* Questions
a. Decide whether each of these statements agrees with the article on labor actions, replying yes or no to each and quoting the deciding words exactly: (i) United Airlines pilots picketed in ten different cities; (ii) WestJet Airways canceled its flights for Friday, May 12, 2023; (iii) the vote by Southwest Airlines pilots to authorize a strike was almost unanimous.
b. List all the airlines that the article on labor actions names.

In a perfect world, everyone would receive fair compensation that they deserve for working on the job. We do not live in a perfect world, though; and what is considered to be just compensation can be subjective — especially between the employer and the employee. This brings the question: are labor actions necessary or selfish?
Labor Actions: Necessary or Selfish?
Walking a picket line and going on strike are two forms of labor actions: one generally involves holding up signs to alert anyone who is interested as to the grievances of employees, who could still be working their jobs; while the other is when employees refuse to work until an agreement is reached…
…but labor actions typically only happen when employees are backed by a union, whose supposed function is to protect the rights of its members and get them as much compensation and better working conditions as possible.
Currently, the personnel at four different airlines are unhappy:
- Pilots from United Airlines were on picket lines in ten different cities, stating that increases in their wages are past due by four years.
- At least 111 flights were proactively canceled by WestJet Airways for today, Thursday, May 18, 2023 as negotiations between the airline and the union which represents the pilots are inching closer to a deadline.
- On Friday, May 12, 2023, pilots at Southwest Airlines almost unanimously voted to authorize a strike.
- The union which represents flight attendants are currently in tense negotiations with American Airlines; and an authorization for a strike is possible.
Additionally, industrial actions in countries such as Germany, France, and the United Kingdom seem to recur on a regular basis.
The problem with labor actions is that they can affect the very customers whom they serve, which could be considered selfish. When a labor action occurs, the product or service is either only available to customers on a limited basis — or not available at all. In the travel industry, labor actions can significantly impact the plans of travelers.

* Dataset extract
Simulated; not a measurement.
{"formula": "Ba2InNbO6", "space_group": "Fm-3m", "property": "point defect", "of": {"defect": "Ba vacancy"}, "method": {"name": "HSE06 supercell at one k-point, with the atoms held where r²SCAN left them after a search in PBEsol, and corrected for its size", "program": "VASP 6.6.1, with our DFT code for the band gap and the permittivities, and pydefect 0.10.1 for the correction", "known_error": "This sort of defect wasn't checked systematically, but donors' levels deeper than 0.1 eV were 0.3 eV from measured ones on average, and anion vacancies' 0.5 eV; it binds localised holes less deeply than our study in r²SCAN, by up to 2 eV in the widest gaps."}, "notes": ["At a charge of 0 or above, the vacancy's holes can bond the anions around it in many ways. So further starting structures brought those anions together, or moved one towards the empty site. The most promising new structures, if any, were also relaxed in r²SCAN, and count where it finds them clearly lower. A still lower one isn't ruled out.", "Only the nearest neighbours are listed, so longer bonds may be left out.", "In such a compound of Nb, HSE06's gap may be too wide as well as too narrow, and the levels' depths err with it.", "The remaining notes are on the crystal's structure and ground state.", "In a wide-gap oxide of Ti, V, Nb, Ta, Mo or W, the gap in r²SCAN is typically 0 to 15% below the measured edge of absorption, by our tests."], "caution": "Some of these results are doubtful; see the notes after them.", "values": {"host_band_gap_eV": 5.12, "stable_charges": null, "transition_levels": [{"charges": "+2/0", "above_valence_band_eV": null, "below_conduction_band_eV": null}, {"charges": "0/-2", "above_valence_band_eV": 0.66, "below_conduction_band_eV": 4.46}]}, "structure": {"cell": {"a": 8.307}, "sites": [["Ba", "8c", 0.25, 0.25, 0.25], ["In", "4a", 0, 0, 0], ["Nb", "4b", 0.5, 0.5, 0.5], ["O", "24e", 0.2603, 0, 0]], "relaxed_in": "r²SCAN", "starting_structure": "a calculated one from the Materials Project"}, "ground_state": {"method": "r²SCAN", "program": "our DFT code", "energy_above_hull_meV_per_atom": 0, "magnetic_order": "none"}, "notes_on_the_results": {"notes": ["Charges from +2 to −2 were calculated, in a supercell of 60 atoms whose images lie 10.2 Å apart. There, at one mean-value k-point, away from Γ, VASP relaxed 22 defect structures with PBEsol, and then, with r²SCAN, the best at each charge that the defect held. A relaxation stops, often at its first step in the second functional, once it is predicted to gain under 4 meV more in the first or 8 meV in the second, and that gain is counted. One that runs out of steps may have up to 50 meV left. The size correction (after Kumagai and Oba) uses a static permittivity of 29.", "VASP then ran HSE06 on four of the defect's structures and on the perfect cell, with the atoms held. Those are the states that were stable in r²SCAN or might become so, and the hybrid hasn't tested any other charge. The valence-band top is the perfect cell's highest level, moved by r²SCAN's step from its k-point to the true top, and the gap of 5.1 eV is HSE06's by our DFT code.", "As the Fermi level rises through the gap, the defect's charge seems to go from +2 to 0, then −2. (+2/0) isn't settled: at a charge of +1, its electron might trap itself in so polar a crystal, and no distortion that would trap it was calculated. Whatever that state's energy, the charges +2 and 0 cross 0.64 eV above the valence-band top and 4.48 eV below the conduction-band bottom. The charge of 0 may not be stable at all, since the state at a charge of +1 may lie lower. (0/−2) lies 0.66 eV above the valence-band top and 4.46 eV below the conduction-band bottom. It takes more than one electron at once (negative U), and there the charge −1 lies 0.12 eV higher.", "Counting from the valence-band top, the study from r²SCAN's energies, in the same gap, has (+2/−1) unsettled at 0.50 eV; (−1/−2) at 0.72 eV. That study's energy at a charge of −1 isn't plain r²SCAN's, whose self-interaction tends to spread a carrier. The trapped hole's energy is taken from its orbital, as calculated in the same structure without that carrier.", "At a charge of −2, its 12 nearest O (at first 2.94 Å away) move about 0.1 Å outwards. At a charge of 0, its 12 nearest O (at first 2.94 Å away) move by up to 0.2 Å outwards and 0.6 Å inwards, and two O have formed a bond of 1.54 Å. At a charge of +2, one O atom nearby moves 1.5 Å, and then has 1 O at 1.51 Å, while one other O atom moves 1.4 Å, and 4 atoms have between them formed 2 O–O bonds of 1.51 Å.", "At a charge of 0, HSE06 leaves a force of 1.0 eV/Å, net of any in the perfect cell, on an atom, so that state might gain up to some tenths of an eV by relaxing. With self-interaction taken out, the study in r²SCAN traps a hole 0.72 eV from the valence-band top, at a charge of −1. Methods can differ by half an eV or more on such a carrier, even on one structure.", "The study in r²SCAN has these doubts, which the hybrid hasn't tested. With the Fermi level at the valence-band top, In on Ba's site and a distant vacancy of In together cost 1.7 eV less, so there this vacancy may turn into such a pair."]}, "run_times": {"this_property": ["Our DFT code, r²SCAN single point (10 atoms, 4×4×4 k-mesh): 7 s on 4 vCPUs (AMD EPYC).", "Our DFT code, HSE06 single point (10 atoms, 4×4×4 k-mesh): 28 s on 16 vCPUs (AMD EPYC).", "Our DFT code, r²SCAN single point with band energies (10 atoms, 5×5×5 k-mesh, bands at 4 k-points): 13 s on 4 vCPUs (AMD EPYC).", "Our DFT code, r²SCAN DFPT Γ-point phonons, permittivity and Born charges with their ground state (10 atoms, 4×4×4 k-mesh, further k-points of its own for the field's response): 39 s on 4 vCPUs (AMD EPYC).", "pydefect, finite-size charge corrections, 26 runs: 2 to 4 s each on 4 vCPUs (AMD EPYC), summing to 63 s.", "Its runs, timed or not, include those on the perfect crystal, and the semilocal search for the defect's structures."]}}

* Answer set
a.
(i) Yes: "Pilots from United Airlines were on picket lines in ten different cities".
(ii) No: "At least 111 flights were proactively canceled by WestJet Airways for today, Thursday, May 18, 2023".
(iii) Yes: "pilots at Southwest Airlines almost unanimously voted to authorize a strike".

b.
- United Airlines
- WestJet Airways
- Southwest Airlines
- American Airlines